When I resumed collecting Star Wars action figures and their assorted accessories about a decade ago, I decided to focus mainly on those items which are derived from "G" canon-sources, i.e. everything related to the movies and TV shows personally overseen by George Lucas.  

The Expanded Universe novels and comics, however, are "C" canon-sources which are licensed by Lucasfilm Limited and are considered part of Star Wars' continuity but not necessarily the "official" storyline.  (Lucas himself admits that he has not read any of the novels; the only major nod to the Expanded Universe's existence is the use of the name "Coruscant" for the capital planet of the Galactic Republc/Empire.)

Thus, even though Hasbro has issued many figures based on characters from the Expanded Universe novels, until I bought the Star Wars Comic Packs: Grand Admiral Thrawn & Talon Karrde two-figure set a few days ago, I only owned one figure of Mara Jade, given to me by my friend and fellow collector, Rogers Perez as a birthday present.
=-=-=-=-=
# [Complete the following]
1 - List every Star Wars character named in the passage on collecting Star Wars action figures.
2 - Using the passage on collecting Star Wars action figures, answer the following questions.
(a) About how long ago did the writer resume collecting?
(b) Which company licenses the "C" canon-sources?
(c) Who gave the writer the Mara Jade figure?
=-=-=-=-=
Relaxed structures: YB2C2

One point defect at a time was put into YB2C2: C vacancy; Y vacancy; H interstitial. The perfect cell has 30 atoms. Its lattice was held, and the atoms relaxed.

YB2C2 (C2/m), relaxed in r2SCAN (VASP):
{"group": "C2/m", "cell": {"a": 7.546, "b": 7.546, "c": 3.588, "beta": 90.0}, "sites": [["B", "4h", 0, 0.1365, 0.5], ["B", "4i", 0.1365, 0.5, 0.5004], ["C", "4h", 0, 0.338, 0.5], ["C", "4i", 0.1621, 0, 0.5004], ["Y", "4e", 0.25, 0.25, 0]]}

A neutral C vacancy in YB2C2 (C2/m), 30-atom cell, relaxed in r2SCAN (VASP):
29
Lattice="5.3359 0 3.5876 0 5.3359 3.5876 -5.3359 -5.3359 3.5876" pbc="T T T"
Y -2.707 -2.653 3.546
Y 0.005 -0.005 3.574
B -3.362 -4.732 5.277
B 0.708 -1.961 5.255
C -0.878 -1.787 5.315
B -1.951 -0.721 5.346
B -3.388 0.716 5.346
C -1.81 0.856 5.333
C 1.749 4.415 5.322
C -4.403 -3.549 5.388
B -4.604 -1.938 5.371
C -3.536 -0.87 5.359
C 1.796 -0.874 5.402
B 3.389 -0.731 5.39
B 1.938 0.719 5.39
C 3.543 0.873 5.402
C 0.852 1.775 5.39
B -0.741 1.925 5.393
B 4.623 1.953 5.405
B 0.683 3.349 5.414
C -0.891 3.518 5.39
B -0.523 -3.193 5.884
Y 0.016 -0.041 7.134
Y -0.027 -5.317 7.161
Y -2.648 -2.697 7.161
Y 2.665 2.671 7.161
B -2.063 -0.696 8.865
C 0.883 1.788 8.902
C -0.88 -1.737 8.975

A neutral C vacancy in YB2C2 (C2/m), 30-atom cell, relaxed in PBE (VASP):
29
Lattice="5.349 0 3.5805 0 5.349 3.5805 -5.349 -5.349 3.5805" pbc="T T T"
Y -2.716 -2.658 3.538
Y 0.003 -0.003 3.567
B 0.711 -1.965 5.242
B -3.374 -4.736 5.277
C -0.881 -1.793 5.31
B -1.955 -0.725 5.34
B -3.398 0.718 5.34
C -1.815 0.858 5.33
C 1.761 4.433 5.317
C -4.418 -3.556 5.367
B -4.616 -1.943 5.357
C -3.543 -0.871 5.352
C 1.801 -0.875 5.393
B 3.399 -0.734 5.38
B 1.942 0.722 5.38
C 3.549 0.873 5.392
C 0.854 1.783 5.376
B -0.743 1.93 5.375
B 4.631 1.955 5.379
B 0.689 3.362 5.401
C -0.889 3.526 5.376
B -0.53 -3.206 5.866
Y -0.025 -5.335 7.147
Y -2.659 -2.702 7.147
Y 0.019 -0.044 7.119
Y 2.673 2.675 7.148
C -0.88 -1.745 8.947
B -2.059 -0.702 8.858
C 0.883 1.792 8.89

A neutral Y vacancy in YB2C2 (C2/m), 30-atom cell, relaxed in r2SCAN (VASP):
{"group": "P-1", "cell": {"a": 6.43, "b": 6.43, "c": 8.355, "alpha": 73.12, "beta": 73.12, "gamma": 71.86}, "sites": [["B", "2i", 0.0241, 0.8007, 0.8364], ["B", "2i", 0.0506, 0.5472, 0.5882], ["B", "2i", 0.2922, 0.7907, 0.0709], ["B", "2i", 0.3009, 0.5281, 0.8332], ["B", "2i", 0.3656, 0.1402, 0.4988], ["B", "2i", 0.3827, 0.8777, 0.2573], ["C", "2i", 0.1039, 0.6094, 0.7308], ["C", "2i", 0.1555, 0.3324, 0.504], ["C", "2i", 0.1755, 0.9959, 0.1648], ["C", "2i", 0.2178, 0.7198, 0.9419], ["C", "2i", 0.4486, 0.9534, 0.3873], ["C", "2i", 0.4975, 0.3238, 0.8421], ["Y", "1b", 0, 0, 0.5], ["Y", "2i", 0.1732, 0.1747, 0.8239], ["Y", "2i", 0.3345, 0.3371, 0.1722]]}

A neutral Y vacancy in YB2C2 (C2/m), 30-atom cell, relaxed in PBE (VASP):
{"group": "P-1", "cell": {"a": 6.437, "b": 6.437, "c": 8.369, "alpha": 72.95, "beta": 72.95, "gamma": 71.98}, "sites": [["B", "2i", 0.0237, 0.8008, 0.8366], ["B", "2i", 0.0501, 0.5471, 0.5888], ["B", "2i", 0.292, 0.7908, 0.0707], ["B", "2i", 0.3008, 0.5274, 0.8338], ["B", "2i", 0.365, 0.1401, 0.4989], ["B", "2i", 0.383, 0.8784, 0.257], ["C", "2i", 0.104, 0.6095, 0.731], ["C", "2i", 0.1555, 0.3328, 0.5038], ["C", "2i", 0.176, 0.996, 0.1645], ["C", "2i", 0.2175, 0.7195, 0.942], ["C", "2i", 0.4485, 0.9532, 0.3877], ["C", "2i", 0.4978, 0.3234, 0.8421], ["Y", "1b", 0, 0, 0.5], ["Y", "2i", 0.1736, 0.1751, 0.8234], ["Y", "2i", 0.3346, 0.3369, 0.172]]}

A neutral H interstitial in YB2C2 (C2/m), 30-atom cell, relaxed in r2SCAN (VASP):
31
Lattice="5.3359 0 3.5876 0 5.3359 3.5876 -5.3359 -5.3359 3.5876" pbc="T T T"
Y -2.625 -2.67 3.562
Y 0.002 -0.013 3.57
Y 2.666 2.66 3.581
Y 0.008 5.319 3.581
H -0.691 1.961 3.862
B -0.714 1.938 5.18
C -4.454 -3.532 5.319
B -4.594 -1.942 5.335
C 1.82 -0.863 5.341
B 3.413 -0.72 5.339
B 1.964 0.73 5.339
C 3.551 0.868 5.34
B 4.625 1.941 5.289
B -3.377 -4.606 5.389
C -1.785 -4.469 5.406
C 0.884 -3.533 5.385
B -0.711 -3.394 5.386
B 0.746 -1.938 5.41
C -0.849 -1.8 5.385
C -3.52 -0.867 5.421
B -1.929 -0.726 5.433
B -3.379 0.723 5.433
C 0.908 1.817 5.402
B 0.744 3.397 5.398
C -0.835 3.561 5.402
C 1.823 4.475 5.409
C -1.796 0.857 5.565
Y 0.013 0.027 7.149
Y 2.671 2.655 7.157
C -0.849 -1.802 8.906
B -1.923 -0.725 8.977

A neutral H interstitial in YB2C2 (C2/m), 30-atom cell, relaxed in PBE (VASP):
31
Lattice="5.349 0 3.5805 0 5.349 3.5805 -5.349 -5.349 3.5805" pbc="T T T"
Y -2.632 -2.676 3.553
Y 0.002 -0.013 3.564
Y 2.675 2.667 3.575
Y 0.008 5.333 3.575
H -0.685 1.974 3.846
B -0.718 1.941 5.177
C -4.466 -3.54 5.312
B -4.604 -1.945 5.327
C 1.826 -0.864 5.33
B 3.423 -0.724 5.328
B 1.966 0.732 5.328
C 3.558 0.868 5.329
B 4.634 1.944 5.288
B -3.387 -4.616 5.376
C -1.791 -4.481 5.391
C 0.884 -3.54 5.377
B -0.714 -3.404 5.377
B 0.749 -1.941 5.399
C -0.85 -1.806 5.377
C -3.527 -0.868 5.411
B -1.933 -0.731 5.422
B -3.389 0.726 5.422
C 0.908 1.823 5.39
B 0.748 3.407 5.387
C -0.836 3.567 5.39
C 1.829 4.488 5.396
C -1.802 0.857 5.545
Y 0.014 0.027 7.134
Y 2.677 2.661 7.145
C -0.85 -1.808 8.892
B -1.926 -0.729 8.956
=-=-=-=-=
# [Written answers]
1 - Grand Admiral Thrawn, Talon Karrde, Mara Jade

2 -
(a) About a decade ago
(b) Lucasfilm Limited
(c) Rogers Perez